Without such common support, there would not have been a need to exactly
clone the sequence of 256 code positions from 0000 to 00FF.
Without that need, there would have been no reason to not simply have a
single character for both mu and micro.
> It would have been possible to make these characters canonically
> equivalent or even the same, although it would have been somewhat odd
> to have a Greek letter in the Latin 1 Supplement block and a
> corresponding hole in the Greek block.
Precisely, and that's something that would have not been acceptable to
the Greek national member body of ISO/IEC JTC1/SC2. Had anyone attempted
that, the Greek vote would have been negative on ISO/IEC 10646's
alignment with Unicode. Incidentally, for those who forget history, the
standard needed every single vote at that crucial point. That's the
reason behind a number of design decisions that appear odd without
taking into account the political dimension of securing acceptance of an
> As far as I can see, it was a practical decision. It looks like a
> natural decision to me, since the glyphs for these characters may well
> be different, and the MICRO SIGN can be seen as a special symbol
> historically based on GREEK SMALL LETTER MU rather than just its
> specialized usage.
I think the evidence is still in favor of viewing it as specialized
usage, but the disunification does indeed allow relatively
straightforward support for divergence in form.
>>> The present justification is that U+00B5 does not belong to
>>> any script, whereas U+03BC is in the Greek script.
>> That's a mistake. It should be in the Greek script, of course,
> U+00B5 has the Script value of Common, which might perhaps more
> appropriately be characterized as belonging to _any_ script rather
> than not belonging to any script. What its script _should_ be is less
> obvious, but since it is only compatibility equivalent to a Greek
> letter, the current situation looks natural. Similarly, for example,
> ALEF SYMBOL is in the Common script, not in the Hebrew script.
And very appropriately so.
>> just like the OHM SIGN (which is canonically equivalent with
>> GREEK CAPITAL OMEGA;
> The OHM sign _is_ in the Greek script, and this is apparently based on
> its being _canonically_ equivalent to a Greek letter (which was a
> somewhat odd decision, but let's not go into that now).

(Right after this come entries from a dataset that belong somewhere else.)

Relaxed structures: amorphous Hf oxynitride with 43% N

A learned potential made each cell by melting and quenching, and DFT then relaxed it at 0 K.

A cell of the glass, with its volume free (Hf37N26O35), relaxed in r2SCAN+rVV10:
98
Lattice="10.8314 0 0 0 10.8314 0 0 0 10.8314" pbc="T T T"
Hf 9.756 1.173 0.038
O 1.214 8.255 0.08
O 5.067 4.48 0.2
Hf 4.738 9.335 0.204
N 4.156 7.221 0.265
Hf 0.543 4.466 0.684
N 7.559 6.255 0.707
Hf 2.174 1.586 0.751
N 0.516 0.335 1.163
Hf 7.655 8.303 1.291
N 3.26 10.383 1.272
O 6.113 1.504 1.411
O 8.741 1.739 1.587
Hf 4.945 3.191 1.807
Hf 1.41 9.538 1.824
O 1.589 5.762 1.887
O 9.671 4.619 2.035
O 0.982 2.981 2.097
Hf 3.693 6.335 2.092
N 5.964 9.477 2.162
O 8.728 9.861 2.263
O 3.397 1.936 2.507
Hf 7.832 5.431 2.507
Hf 7.349 0.404 2.773
N 6.553 3.85 2.821
O 3.648 4.419 2.848
O 5.5 6.55 2.885
Hf 9.795 2.782 3.01
O 0.034 8.294 2.961
Hf 4.083 0.073 3.089
N 8.005 7.395 3.236
N 2.779 7.604 3.38
Hf 0.991 6.645 3.606
N 2.211 10.352 3.841
Hf 2.103 3.405 3.859
Hf 6.106 8.113 3.935
Hf 9.167 8.881 4.045
O 5.689 1.248 4.088
N 8.514 1.542 4.12
O 8.823 4.074 4.445
N 0.343 2.289 4.462
Hf 6.971 2.956 4.571
N 7.478 9.927 4.673
O 4.737 9.5 4.806
N 1.016 4.922 4.865
O 2.909 1.993 5.124
Hf 2.853 8.71 5.175
Hf 1.326 0.695 5.314
O 10.384 10.175 5.305
O 1.141 7.473 5.558
O 6.297 6.963 5.652
Hf 9.01 0.797 5.909
Hf 10.388 3.767 5.947
O 9.321 7.804 5.884
N 5.856 3.956 6.021
O 3.332 4.474 6.132
Hf 6.117 10.577 6.144
O 3.58 7.212 6.286
N 7.21 1.53 6.575
Hf 4.253 2.637 6.552
O 1.799 9.903 6.574
Hf 1.88 5.784 6.838
Hf 4.951 5.792 6.762
Hf 0.098 8.765 6.831
O 4.355 0.539 6.936
N 10.579 1.795 6.972
O 8.752 4.393 7.101
Hf 7.686 7.336 7.1
N 7.035 9.244 7.406
Hf 7.029 3.366 7.643
N 0.48 4.486 7.731
O 2.841 2.589 8
N 6.388 6.007 8.22
O 1.029 7.465 8.214
O 9.872 9.385 8.375
N 5.312 2.672 8.526
N 3.409 5.718 8.512
Hf 0.867 2.556 8.615
O 9.033 6.784 8.574
Hf 3.764 0.502 8.905
Hf 9.419 4.761 9.023
N 3.512 9.312 9.26
Hf 7.544 9.824 9.28
O 7.707 3.761 9.55
Hf 3.723 3.867 9.493
O 1.779 0.923 9.595
Hf 2.737 7.543 9.57
N 8.156 0.866 9.672
Hf 10.364 7.868 9.771
N 5.665 10.772 9.759
N 10.311 3.016 10.148
Hf 6.391 1.783 10.207
Hf 5.999 6.236 10.242
O 10.571 5.906 10.359
O 6.49 8.314 10.351
N 2.068 3.566 10.547
O 4.097 1.949 10.667
O 8.958 8.951 10.702

A cell of the glass, with its volume free (Hf39N28O36), relaxed in r2SCAN+rVV10:
103
Lattice="10.9084 0 0 0 10.9084 0 0 0 10.9084" pbc="T T T"
Hf 9.609 2.234 0.008
O 10.802 6.246 0.121
O 1.856 8.108 0.291
Hf 9.11 7.422 0.623
Hf 0.558 9.657 0.712
N 10.886 0.766 0.844
O 2.05 4.571 0.894
Hf 6.175 5.926 0.946
O 7.878 2.553 0.953
O 4.639 1.678 1.092
Hf 6.477 1.131 1.203
N 5.802 10.116 1.244
Hf 3.884 3.677 1.265
Hf 3.035 7.198 1.65
O 10.092 3.374 1.753
N 10.066 8.808 1.84
Hf 3.451 0.038 1.88
Hf 0.378 5.068 1.918
N 7.322 7.599 1.925
N 4.34 5.676 1.959
O 9.55 6.057 2.237
N 2.262 1.757 2.359
N 7.001 4.887 2.68
O 3.968 8.636 2.738
N 1.624 10.004 2.742
Hf 8.306 3.199 2.843
N 1.444 6.741 2.867
Hf 6.12 8.866 2.923
Hf 0.531 0.872 3.052
N 4.464 3.234 3.181
N 7.167 1.428 3.267
Hf 8.096 6.457 3.533
Hf 0.219 8.481 3.521
O 4.367 0.107 3.842
Hf 5.127 5.14 3.819
N 1.017 4.19 3.876
O 9.663 1.779 3.981
Hf 2.612 2.84 4.099
O 5.877 7.147 4.218
O 7.477 9.56 4.238
Hf 5.508 1.977 4.47
O 8.98 4.213 4.519
O 9.802 7.429 4.601
O 10.424 10.243 4.595
Hf 8.399 0.272 4.823
Hf 3.249 9.47 4.789
Hf 1.624 5.961 4.867
N 1.172 1.565 5.112
O 1.734 8.115 5.104
N 6.074 3.838 5.225
N 3.487 5.244 5.246
Hf 10.704 3.21 5.288
N 7.77 6.28 5.595
N 3.891 2.285 5.765
O 4.992 9.049 5.82
O 6.73 0.907 6.051
O 10.904 5.451 6.088
Hf 7.759 4.327 6.172
Hf 6.341 7.457 6.33
N 2.577 10.444 6.421
Hf 0.478 10.431 6.48
Hf 9.505 6.939 6.565
Hf 4.571 4.17 6.728
O 9.078 2.82 6.816
O 9.216 0.125 6.858
Hf 2.415 1.826 7.077
O 0.755 3.145 7.109
Hf 5.341 10.657 7.109
O 7.94 8.279 7.296
O 10.552 8.694 7.354
N 5.56 6.067 7.706
N 6.3 3.194 7.946
N 8.679 5.417 7.876
Hf 7.827 1.575 8.168
N 3.29 3.539 8.176
N 4.11 0.817 8.306
Hf 10.225 4.036 8.264
O 6.983 10.484 8.298
O 2.455 8.14 8.444
N 1.143 0.447 8.461
O 4.851 9.1 8.538
O 0.696 5.527 8.585
Hf 8.987 9.623 8.555
Hf 2.821 10.135 8.768
Hf 4.249 7.118 8.992
Hf 7.093 4.808 9.139
Hf 4.899 2.476 9.431
O 8.564 3.223 9.367
O 9.091 0.63 9.499
Hf 2.05 4.308 9.627
Hf 0.967 7.256 9.567
N 0.314 3.113 9.914
O 6.467 1.268 10.015
O 2.809 6.137 9.968
O 10.476 8.757 9.966
O 7.979 8.743 10.173
Hf 6.101 9.328 10.28
Hf 1.469 1.353 10.394
O 3.035 2.657 10.495
N 5.461 4.232 10.646
O 7.856 5.897 10.664
N 5.19 7.548 10.716
N 2.655 10.6 10.827

A cell of the glass, with its volume free (Hf37N26O35), relaxed in r2SCAN+rVV10:
98
Lattice="10.7817 0 0 0 10.7817 0 0 0 10.7817" pbc="T T T"
Hf 7.272 2.815 0.164
N 7.224 5.063 0.158
N 5.165 3.164 0.288
Hf 9.338 5 0.449
N 1.596 2.254 0.563
N 9.319 2.896 0.568
O 6.811 8.404 0.598
N 9.349 9.33 0.587
N 4.006 0.705 0.657
Hf 1.725 4.99 0.671
O 1.546 9.573 0.848
O 1.981 6.992 0.909
N 6.842 0.688 1.016
O 4.828 6.198 1.277
Hf 2.277 0.583 1.691
Hf 6.832 6.654 1.684
Hf 7.854 9.787 1.816
Hf 5.216 1.947 2.084
O 0.114 4.596 2.051
O 8.721 5.958 2.144
N 7.109 2.955 2.343
O 2.654 4.495 2.395
Hf 1.382 8.355 2.633
Hf 8.993 2.057 2.659
O 3.156 1.961 2.929
N 0.253 1.443 2.976
O 7.642 8.21 3.073
Hf 4.095 5.555 3.31
Hf 1.388 3.1 3.363
O 10.54 9.452 3.427
O 8.128 0.335 3.508
N 6.118 5.993 3.539
N 2.36 9.998 3.561
Hf 9.866 5.378 3.721
O 2.956 7.383 3.716
O 5.374 0.842 3.792
N 4.891 3.591 3.827
N 0.274 7.024 3.816
Hf 6.83 4.109 3.984
N 9 3.424 4.252
O 5.424 9.106 4.532
Hf 0.843 0.161 4.572
O 0.681 4.476 4.792
Hf 6.643 7.532 4.842
Hf 4.024 2.108 4.89
Hf 9.652 8.285 4.921
O 8.455 6.405 4.976
Hf 6.769 0.041 5.067
N 1.898 2.046 5.162
O 3.409 5.386 5.229
Hf 3.483 9.028 5.182
Hf 1.558 6.352 5.364
O 7.819 9.079 5.649
O 10.5 9.861 5.955
O 6.971 3.81 6.128
O 5.274 1.136 6.199
Hf 8.952 3.066 6.272
O 2.194 10.387 6.301
N 7.943 1.256 6.456
N 5.63 6.761 6.535
N 10.627 7.123 6.521
N 2.554 7.754 6.487
O 3.865 3.281 6.742
O 4.566 9.592 6.944
Hf 1.738 3.023 6.954
Hf 3.936 5.519 7.233
O 1.74 5.09 7.322
Hf 0.832 8.752 7.312
O 10.559 2.76 7.464
O 8.998 4.822 7.505
Hf 7.086 5.556 7.473
Hf 5.967 2.463 7.567
Hf 3.224 0.022 8.021
Hf 8.417 0.241 8.21
Hf 5.431 8.255 8.208
N 5.596 4.47 8.299
Hf 10.688 5.862 8.291
N 2.062 1.819 8.588
N 9.777 9.228 8.616
O 4.634 1.323 8.793
O 6.991 7.014 8.816
N 6.954 9.699 8.844
N 4.075 6.799 9.041
O 1.147 7.35 9.006
O 1.805 9.716 8.973
N 7.154 1.701 9.128
O 9.901 0.899 9.517
O 4.246 9.468 9.528
O 9.41 6.546 9.783
Hf 8.331 8.287 9.782
Hf 0.202 2.56 9.862
N 0.297 4.602 9.97
Hf 2.721 8.007 10.01
Hf 5.788 0.156 10.124
O 3.126 4.447 10.148
Hf 3.395 2.371 10.207
Hf 10.779 10.036 10.175
Hf 5.157 5.118 10.312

Coding the OHM sign separately was something that comes from East Asian
character sets, some of which support both a code point for a symbol and
a separate code point for the character of the Greek script. Carrying
over that usage (and the similar usage of A with ring in contrast to
Angstrom) was felt to be a mistake and asserting canonical equivalence
was seen as the best way to discourage any future differentiation
between the halves of each pair.
>> the latter of course the preferred
>> character to denote the ohm unit symbol,
> Yes, there is an explicit statement about that in the Unicode standard.
>> just like GREEK SMALL
>> LETTER MU is the preferred character for denoting the
>> micro unit prefix symbol).
> Have you found such a statement, or even an implicit preference, in
> the Unicode standard, or some other standard? (Unfortunately,
> standards related to the SI, as many other standards, define the use
> of characters without identifying them by Unicode numbers or names.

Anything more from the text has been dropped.